Young buyers already have to contend with spiralling house prices which threaten to put home ownership beyond the reach of many. Data published by Halifax, the bank, on Friday showed that average prices hit £250,547 in October following a 7.5pc rise in the past year.
In addition banks have withdrawn hundreds of low-deposit mortgages, meaning that borrowers must find a much bigger down payment before they are able to buy a property.
Those able to pass these hurdles have been hit with higher interest rates this year, as banks increased charges for those with smaller deposits. This is despite the Bank of England setting interest rates at a record low of 0.1pc earlier this year.

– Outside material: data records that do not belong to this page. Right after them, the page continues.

Relaxed structures: Zr6CN5

One point defect at a time was put into Zr6CN5: N vacancy (site 1 of 3); N vacancy (site 3 of 3); Zr vacancy (site 3 of 3). The perfect cell has 36 atoms. Its lattice was held, and the atoms relaxed.

Zr6CN5 (P-3m1), relaxed in r2SCAN (VASP):
{"group": "P-3m1", "cell": {"a": 3.262, "c": 15.945}, "sites": [["C", "1b", 0, 0, 0.5], ["N", "1a", 0, 0, 0], ["N", "2d", "1/3", "2/3", 0.1657], ["N", "2d", "1/3", "2/3", 0.6708], ["Zr", "2c", 0, 0, 0.2476], ["Zr", "2d", "1/3", "2/3", 0.4172], ["Zr", "2d", "1/3", "2/3", 0.9167]]}

Zr6CN5 (P-3m1), relaxed in PBEsol (VASP):
{"group": "P-3m1", "cell": {"a": 3.238, "c": 15.822}, "sites": [["C", "1b", 0, 0, 0.5], ["N", "1a", 0, 0, 0], ["N", "2d", "1/3", "2/3", 0.1656], ["N", "2d", "1/3", "2/3", 0.6704], ["Zr", "2c", 0, 0, 0.2478], ["Zr", "2d", "1/3", "2/3", 0.4168], ["Zr", "2d", "1/3", "2/3", 0.9168]]}

A neutral N vacancy (site 1 of 3) in Zr6CN5 (P-3m1), 36-atom cell, relaxed in r2SCAN (VASP):
{"group": "P31m", "cell": {"a": 5.651, "c": 15.945}, "sites": [["C", "3c", 0, 0.3335, 0.4999], ["N", "1a", 0, 0, 0.8344], ["N", "2b", "1/3", "2/3", 0.3302], ["N", "2b", "1/3", "2/3", 0.8338], ["N", "3c", 0, 0.3312, 0.0005], ["N", "3c", 0, 0.6668, 0.1647], ["N", "3c", 0, 0.6676, 0.6709], ["Zr", "1a", 0, 0, 0.0851], ["Zr", "1a", 0, 0, 0.5805], ["Zr", "2b", "1/3", "2/3", 0.0827], ["Zr", "2b", "1/3", "2/3", 0.5841], ["Zr", "3c", 0, 0.3319, 0.753], ["Zr", "3c", 0, 0.3463, 0.2466], ["Zr", "3c", 0, 0.6513, 0.4177], ["Zr", "3c", 0, 0.6674, 0.9163]]}

A neutral N vacancy (site 1 of 3) in Zr6CN5 (P-3m1), 36-atom cell, relaxed in PBEsol (VASP):
{"group": "P31m", "cell": {"a": 5.609, "c": 15.822}, "sites": [["C", "3c", 0, 0.3334, 0.4997], ["N", "1a", 0, 0, 0.8344], ["N", "2b", "1/3", "2/3", 0.3305], ["N", "2b", "1/3", "2/3", 0.8339], ["N", "3c", 0, 0.3313, 0.0004], ["N", "3c", 0, 0.6673, 0.1652], ["N", "3c", 0, 0.6676, 0.6705], ["Zr", "1a", 0, 0, 0.0851], ["Zr", "1a", 0, 0, 0.5812], ["Zr", "2b", "1/3", "2/3", 0.0824], ["Zr", "2b", "1/3", "2/3", 0.5847], ["Zr", "3c", 0, 0.3321, 0.7528], ["Zr", "3c", 0, 0.3479, 0.2463], ["Zr", "3c", 0, 0.6511, 0.4176], ["Zr", "3c", 0, 0.6674, 0.9164]]}

A neutral N vacancy (site 3 of 3) in Zr6CN5 (P-3m1), 36-atom cell, relaxed in r2SCAN (VASP):
{"group": "P-31m", "cell": {"a": 5.651, "c": 15.945}, "sites": [["C", "1b", 0, 0, 0.5], ["C", "2d", "1/3", "2/3", 0.5], ["N", "2c", "1/3", "2/3", 0], ["N", "6k", 0, 0.331, 0.6708], ["N", "6k", 0, 0.3317, 0.1668], ["Zr", "2e", 0, 0, 0.2465], ["Zr", "4h", "1/3", "2/3", 0.2472], ["Zr", "6k", 0, 0.3334, 0.4174], ["Zr", "6k", 0, 0.344, 0.9162]]}

A neutral N vacancy (site 3 of 3) in Zr6CN5 (P-3m1), 36-atom cell, relaxed in PBEsol (VASP):
{"group": "P-31m", "cell": {"a": 5.609, "c": 15.822}, "sites": [["C", "1b", 0, 0, 0.5], ["C", "2d", "1/3", "2/3", 0.5], ["N", "2c", "1/3", "2/3", 0], ["N", "6k", 0, 0.3312, 0.6703], ["N", "6k", 0, 0.3313, 0.1662], ["Zr", "2e", 0, 0, 0.2464], ["Zr", "4h", "1/3", "2/3", 0.2477], ["Zr", "6k", 0, 0.3332, 0.4169], ["Zr", "6k", 0, 0.3458, 0.9157]]}

A neutral Zr vacancy (site 3 of 3) in Zr6CN5 (P-3m1), 36-atom cell, relaxed in r2SCAN (VASP):
{"group": "P31m", "cell": {"a": 5.651, "c": 15.945}, "sites": [["C", "3c", 0, 0.6671, 0.5002], ["N", "1a", 0, 0, 0.1662], ["N", "1a", 0, 0, 0.6708], ["N", "2b", "1/3", "2/3", 0.1644], ["N", "2b", "1/3", "2/3", 0.6728], ["N", "3c", 0, 0.3332, 0.329], ["N", "3c", 0, 0.3498, 0.8313], ["N", "3c", 0, 0.6511, 0.002], ["Zr", "1a", 0, 0, 0.4179], ["Zr", "2b", "1/3", "2/3", 0.4169], ["Zr", "2b", "1/3", "2/3", 0.9189], ["Zr", "3c", 0, 0.3197, 0.0796], ["Zr", "3c", 0, 0.3325, 0.5838], ["Zr", "3c", 0, 0.6711, 0.2467], ["Zr", "3c", 0, 0.6753, 0.7548]]}

A neutral Zr vacancy (site 3 of 3) in Zr6CN5 (P-3m1), 36-atom cell, relaxed in PBEsol (VASP):
{"group": "P31m", "cell": {"a": 5.609, "c": 15.822}, "sites": [["C", "3c", 0, 0.667, 0.5003], ["N", "1a", 0, 0, 0.166], ["N", "1a", 0, 0, 0.6702], ["N", "2b", "1/3", "2/3", 0.1641], ["N", "2b", "1/3", "2/3", 0.6723], ["N", "3c", 0, 0.3333, 0.3295], ["N", "3c", 0, 0.3478, 0.8318], ["N", "3c", 0, 0.6529, 0.0019], ["Zr", "1a", 0, 0, 0.417], ["Zr", "2b", "1/3", "2/3", 0.4164], ["Zr", "2b", "1/3", "2/3", 0.9184], ["Zr", "3c", 0, 0.3214, 0.0798], ["Zr", "3c", 0, 0.3326, 0.5843], ["Zr", "3c", 0, 0.6699, 0.2469], ["Zr", "3c", 0, 0.6754, 0.7547]]}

Analysis for Telegraph Money by Hamptons International, an estate agent, showed buyers are spending as much as £2,484 a year more on their mortgage because of these changes.
Bank of England data showed that the average 5pc mortgage rate has risen from 2.96pc to 3.9pc in the past year.
Similarly, rates for 10pc loans have increased from 2.1pc to 2.79pc. Small deposit rates have increased much faster than those charged to customers with large deposits, Hamptons said.
Its analysis found that the average first-time buyer in Britain now spends £97 a month more for their mortgage than they did a year ago, with the average spend rising from £783 to £880 a year. This is equivalent to an extra £1,164 a year being spent on housing costs.
In some parts of the country the rise has been more significant. In London mortgage costs have risen by £207 a month, or £2,484 a year.
Aneisha Beveridge, of Hamptons, said that mortgage lenders viewed small-deposit borrowers as risky and had increased rates accordingly. Most have withdrawn from the 5pc mortgage market entirely, she added.
However, there are signs that the 10pc mortgage market could slowly be returning. Chris Sykes of Private Finance, a mortgage broker, said new options had been launched by Accord Mortgages and Aldermore bank in recent days, although the Accord loans are only available to customers on a temporary basis.
Mr Sykes said that both these firms were smaller lenders and that first-time buyers desperately needed a high-street brand to return to the small-deposit market. Few banks want to offer these loans for fear of a house price crash in the new year, he added.
“Ultimately, no lender wants to be holding a huge amount of these types of loans if there prices fall,” he said.